Even more than this the biggest problem was the market FFOS was aimed for didn't give FFOS time to go down the optimization path. You can mask inefficient software with beefy hardware, and I actually had two firefox phones that worked wonderfully -- the Flame[0] and the Fx0[1]. Those two phones only scratched the surface of how powerful the hardware could be, and I didn't have any of the problems you mention. I still have 2 (!) FX0s in my closet somewhere.

[0]: https://wiki.mozilla.org/Firefox_OS/Flame

[1]: https://developer.mozilla.org/en-US/docs/Archive/B2G_OS/Phon...
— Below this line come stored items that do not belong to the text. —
{"formula": "Ni3Mn", "sg": "R-3m", "case": "(0001) facet, 10.1 Å film", "xc": "GGA-PBEsol", "net spin moment [μB per atom]": 1.22}
{"formula": "ZrMgK2S4", "sg": "P2/m", "xc": "PET-MAD-S 1.6 (machine-learned potential)", "average volume per atom [Å3/atom]": 23.0}
{"formula": "InNi2Y", "sg": "P6_3/mmc", "case": "neutral vacant nickel site (VNi), 32-atom cell, from the pure elements", "xc": "N12", "remark": "doubtful: it includes the strain energy of another functional's geometry", "E_f [eV]": 0.95}
{"formula": "Al2Ga4BP7", "sg": "R3m", "case": "neutral vacant gallium site (VGa) (site 3 of 4), 56-atom cell", "xc": "r²SCAN", "mean outward relaxation of the nearest neighbours around the defect [Å]": -0.075, "largest atomic shift in the host crystal [Å]": 0.108}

DFT results

| crystal | space group | case | method | largest single-site spin moment (m_max) [μB] |
|---|---|---|---|---|
| Mn3Bi4O6F6 | I-43m | - | PBE+U | 4.640 |
| cubic Mn2Ta2O7 | Fd-3m | magnetic ordering: ferromagnetic | LDA | 4.468 |
| orthorhombic CsPdCoF5 | Imma | - | PBE+U | 2.780 |
| orthorhombic CsRbFeO2 | P212121 | - | PBE+U | 3.650 |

Computed values

Compound	Symmetry	Functional	Remark	net spin moment [Bohr magnetons per atom]
orthorhombic Ti₄ScN₅	Immm	r2SCAN	-	0.00
Os3Te2Se6	R-3	r2SCAN	the magnetic order is undecided	0.00
rhombohedral Al₁₀Ga₆B	R3m	r2SCAN	-	0.00
tetragonal SnPd₅CsTe₂	P4/mmm	r2SCAN+rVV10	-	0.00
cubic TiGd₃O₆	Ia-3	r2SCAN	the magnetic order is undecided	0.60
TiWN3	Cmcm	PBEsol	-	0.00
tetragonal AlFeW₉	P4/nmm	r2SCAN	-	0.00
orthorhombic Ga₉Ba₁₁C₆₀	Amm2	r2SCAN+rVV10	-	0.00
triclinic Mg₇Ge₉O₂₄	P1	r2SCAN	-	0.00
rhombohedral Nb₄In₂N₃	R-3m	r2SCAN	-	0.00
monoclinic MnLi₃₁O₈SeCl₁₅	P2	r2SCAN	the magnetic order is undecided	0.09
orthorhombic Pt₃Ni₅Fe₄	Pmmm	r2SCAN	-	1.49
orthorhombic GaCsC₉Te₂	Fmmm	LDA	-	0.00
monoclinic Al₁₀Ga₂BeZn₅O₂₄	C2	r2SCAN	-	0.00
trigonal GaPbF₇	P3₁21	r2SCAN	-	0.00
tetragonal AlZn₆Mg₈CuSe₁₆	I-42m	r2SCAN	-	0.00
tetragonal In₂HgSiSe₄S₂	P-4	r2SCAN+rVV10	-	0.00
InAsO4	Cmcm	r2SCAN+rVV10	-	0.00
Sr3WO6	P21/c	HSE06	-	0.00
rhombohedral AlInAc₂O₆	R-3	r2SCAN	-	0.00
Ta5CuAu3	I4mm	r2SCAN	-	0.00
trigonal Al₃YTe₆	P-31c	r2SCAN+rVV10	-	0.00
monoclinic Hf₂₀SrS₁₂	P2/m	r2SCAN	-	0.00
orthorhombic In₂AuPdRh	Cmmm	r2SCAN+rVV10	-	0.00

DFT results

(10$\bar{1}$0)-oriented wurtzite HgTe surface, 16.0 Å thick film; r2SCAN; EA 4.6 eV [observed: HgTe (F-43m): electron affinity = 5.5 eV]
indium iodide InI (Cmcm, No. 63), 2D form, thickness 1 layer; rev-vdW-DF2; EA 2.8 eV
β-cristobalite SiO2 (I-42d), (110) surface, 7.1 Å film; PBE+D4; EA 4.0 eV [observed: SiO2 (amorphous): electron affinity = 0.9 eV (300 K, approximate)]
(001)-oriented bronze-phase TiO$_2$ surface, 18.8 Å thick film; r2SCAN; EA 4.3 eV [observed: TiO2 (phase not stated): electron affinity = 3.9 eV]
indium gallium aluminum phosphide InGaAlP$_3$ (Cm, No. 8), (010) facet, 4.0 Å thick film; HSE06@PBE; EA 3.3 eV
titanium vanadium oxide TiVO$_4$ (Cmmm, No. 65), (010) facet, 6.5 Å thick film; BLYP; EA 4.8 eV
copper gallium aluminum oxide Cu$_2$GaAlO$_4$ (P$\bar{3}$m1, No. 164), (10$\bar{1}$0) facet, 5.0 Å thick film; LDA; EA 4.3 eV
tin silicide SnSi$_2$ (C2/m, No. 12), (100) facet, d$_{slab}$ = 12.3 Å, hydrogen termination; SCAN; EA 3.8 eV
rutile-type ZrO2 (P42/mnm), (001) surface, 8.1 Å film; PBEsol; EA 2.2 eV [observed: ZrO2 (phase not stated): electron affinity = 2.5 eV]
Sb2SSeTe (No. 11), (010) slab, thickness t = 8.1 Å; HSEsol; EA 3.7 eV
(110)-oriented ordered Sc$_{0.5}$In$_{0.5}$N surface (P4/mmm, No. 123), 6.8 Å thick film; HSE06; EA 3.6 eV
WS3 (P4/ncc), sheet, 3 layers; SCAN; EA 4.9 eV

Calculations on TaNbW2S8 (P1) ((100) in-plane biaxial strain of -2%) with GFN1-xTB (tight binding) (remark: doubtful: the average over energy may be far from the value at the Fermi level itself, and can even change the other way) yield an average DOS within approximately ±0.4 eV of the Fermi level of 0.578 states/eV per atom.
Calculations on InB5P6 (Amm2) with PBE+D3(BJ) yield an average DOS within approximately ±0.4 eV of the Fermi level of 0.099 states/eV per atom.
With PW91, we obtain for B2 MnZn (Pm-3m) ((001)-plane biaxial strain: +1.6%, cell clamped out of plane) an average DOS within approximately ±0.4 eV of the Fermi level of 0.612 states/eV per atom and a largest atomic spin magnetic moment of 3.431 μ_B. In the lab, unstrained Mn0.50Zn0.50 (alloy, β1, CsCl type, Pm-3m) shows an ordered moment of 3.4 μB (for Mn, canted, total Mn moment, neutron diffraction).
Calculations on TaMo3S6Se2 (Pm) ((001) in-plane biaxial strain of +2%) with PBE+D3(BJ) (remark: doubtful) yield an average DOS within approximately ±0.4 eV of the Fermi level of 0.243 states/eV per atom.
Calculations on TiWN2 (P-6m2) (P-6m2 order with 8% unlike pairs) with PBEsol yield an average DOS within approximately ±0.4 eV of the Fermi level of 0.541 states/eV per atom.
Calculations on La2Ni8AlGa (P-6m2) with PBE (remark: doubtful: the average over energy may be far from the value at the Fermi level itself, and can even change the other way) yield an average DOS within approximately ±0.4 eV of the Fermi level of 0.678 states/eV per atom.
Calculations on GeSi5C5Sn (P3m1) ((0001) in-plane biaxial strain of +1%) with revTPSS yield an average DOS within approximately ±0.4 eV of the Fermi level of 0.112 states/eV per atom.
Calculations on HfMoCN (Pm) ((001) in-plane biaxial strain of +1.5%) with LAK yield an average DOS within approximately ±0.4 eV of the Fermi level of 0.323 states/eV per atom.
DFT results

Y31TcAg32 in Im-3m by r²SCAN => cell volume per atom 24 Å^3/atom
BiCoC3O3 in I4_1/amd, B incorporated on the C sublattice by the study of a defect (r2SCAN+rVV10, against HSE06's band edges) => ΔE_f of the defect at midgap under optimal growth conditions for its formation 2.29 eV
La2TeI2 in P-3m1, (0001) facet by r2SCAN+rVV10 => E_vac − E_F 3.8 eV
Hf6Os7Al16 in Fm-3m, (111) facet by r²SCAN (remark: on the Hf side of (111), C next to Al and Hf, H to Hf) => r2SCAN energy of CH4 fragments coadsorbed on neighboring sites -1.56 eV
Ni5B2 in C2/c, (11-1) facet, non-spin-polarized by r²SCAN => surface energy σ 2.4 J m⁻²
Hf2Sn2C in P-3m1 by r²SCAN => formation enthalpy -0.5 eV per atom
CoAs2 in P2_1/c, (100) facet by r2SCAN+rVV10 (remark: about 0.4 eV more on a face of like energy) => electron affinity χ from a semilocal functional 4.71 eV, semi-local DFT ionization potential (IP) 4.94 eV
rock-salt SnSe in Fm-3m, neutral Se vacancy, Se-rich by r2SCAN+rVV10 => formation energy E_f 2.1 eV
LiCoSn4 in I4/mcm by r2SCAN+rVV10 => particle elongation (Gibbs–Wulff construction) 1, Wulff shape flatness 1.2, largest {hkl} Wulff area fraction 25 %, ⟨γ⟩_Wulff 0.79 J m⁻², nanoparticle formation energy (size 5 nm) 0.034 eV per atom, Wadell sphericity of the Wulff polyhedron 0.97
Zr6Ru7Ga16 in Fm-3m, (110) facet by r²SCAN => surface energy σ 1.5 J m⁻²
Ca3Ga2P4 in C2/c by r2SCAN+rVV10 => static permittivity ε_s in the screened Coulomb potential of a point charge 17.6
wolframite-type MnMoO4 in P2/c by r2SCAN+rVV10 => net spin moment 0.0 μB/atom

Computed values

* Ta (#229), substitutional cobalt atom (CoTa): RPBE (remark: the same calculation in PBEsol missed its lab check) principal value of the isotropic elastic dipole tensor, P (positive = expansive) -9.3 eV
* B2 NiAl (Pm-3m), Si on Ni's site: r2SCAN meta-GGA (remark: not checked against measurements) principal value of the isotropic elastic dipole tensor, P (positive = expansive) 5.1 eV
* Rh (Fm-3m), interstitial H, in the lowest form on its migration path: r2SCAN meta-GGA (remark: the same calculation in PBEsol missed its lab check) principal value of the isotropic elastic dipole tensor, P (positive = expansive) 4.3 eV
* Cu (#225), substitutional magnesium atom (MgCu): r2SCAN meta-GGA (remark: the same calculation in PBEsol missed its lab check) principal value of the isotropic elastic dipole tensor, P (positive = expansive) 5.5 eV
* diamond-cubic Ge (#227), substitutional chromium atom (CrGe), most favourable atomic arrangement for each defect charge: HSE06 hybrid DFT isotropic elastic dipole in charge state 0 (positive for lattice expansion) 1.7 eV
* rock-salt ZrN (Fm-3m), Sb on Zr's site: r2SCAN meta-GGA (remark: not checked against measurements) principal value of the isotropic elastic dipole tensor, P (positive = expansive) 8.9 eV
* zinc-blende GaAs, titanium substitutional on gallium (TiGa), most favourable atomic arrangement for each defect charge: DD-r2SCAN isotropic elastic dipole in charge state -1 with the Fermi level at the VBM (positive for lattice expansion) 3.7 eV
* Mo (Im-3m), Pd on Mo's site: RPBE (remark: the same calculation in PBEsol missed its lab check) principal value of the isotropic elastic dipole tensor, P (positive = expansive) -0.3 eV
* fcc Ir, substitutional silicon atom (SiIr): GGA-PBEsol (remark: this method missed its lab check) principal value of the isotropic elastic dipole tensor, P (positive = expansive) -3.8 eV
* diamond cubic Si, substitutional iron atom (FeSi), most favourable atomic arrangement for each defect charge: HSE06 hybrid DFT isotropic elastic dipole in charge state -1 with the Fermi level at the VBM (positive for lattice expansion) 2.0 eV
* B2 RuAl (#221), gold substitutional on aluminum (AuAl): RPBE (remark: not checked against measurements) principal value of the isotropic elastic dipole tensor, P (positive = expansive) 6.4 eV
* Nb (#229), single vacancy (VNb), ground-state configuration along the migration path: r2SCAN meta-GGA (remark: the same calculation in PBEsol missed its lab check) principal value of the isotropic elastic dipole tensor, P (positive = expansive) -8.4 eV
* 3C-SiC, boron at an interstitial site (B_{i}), ground-state configuration along the migration path: r2SCAN meta-GGA (remark: not checked against measurements) isotropic elastic dipole in charge state +3 with the Fermi level at the VBM (positive for lattice expansion) 2.7 eV
* cubic diamond (C), substitutional vanadium atom, most favourable atomic arrangement for each defect charge: DD-r2SCAN isotropic elastic dipole in charge state -1 with the Fermi level at the VBM (positive for lattice expansion) 33.4 eV
* Au (Fm-3m), W on Au's site: GGA-PBEsol (remark: this method missed its lab check) principal value of the isotropic elastic dipole tensor, P (positive = expansive) -1.2 eV
* rock-salt TiC (Fm-3m), N on C's site: RPBE (remark: not checked against measurements) principal value of the isotropic elastic dipole tensor, P (positive = expansive) -1.9 eV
GeBiSbTe₄, two-dimensional (2D) nanosheet
functional: GGA-PBE
remark: doubtful
ionization energy: 5.10 eV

I don't know about you, but i always see my ZTE Open as hardware that was horribly abused. I do not see it as weak or anything, the hardware was more than capable since - as i mentioned - much weaker hardware could do much more. It is the software that was garbage.
And my point is that the ZTE open is nothing compared to the hardware modern (even mid-range) phones are shipping. All software is shit (to varying degrees) and other platforms mask their inefficiency with beefy hardware, and continuous fucking updates that almost don't run on older phones.

If an analysis of FFOS being bad depends on (in my opinion) running good-enough software on terribly slow hardware, the wrong question is being answered.

My entire point is that the software isn't good enough, is that the software is garbage for the task of being used for anything else than browsing the web. The hardware isn't terribly slow, it is WAY beyond adequate for providing smartphone features, as proven by an actual smartphone that existed a decade before with hardware than 10% of the power that ZTE Open has yet provided a much better and snappier user experience.

The question on my original message was rhetorical - of course it doesn't have to be a platform built around a web browser. That is a massive waste of resources that could be used for a ton of other things.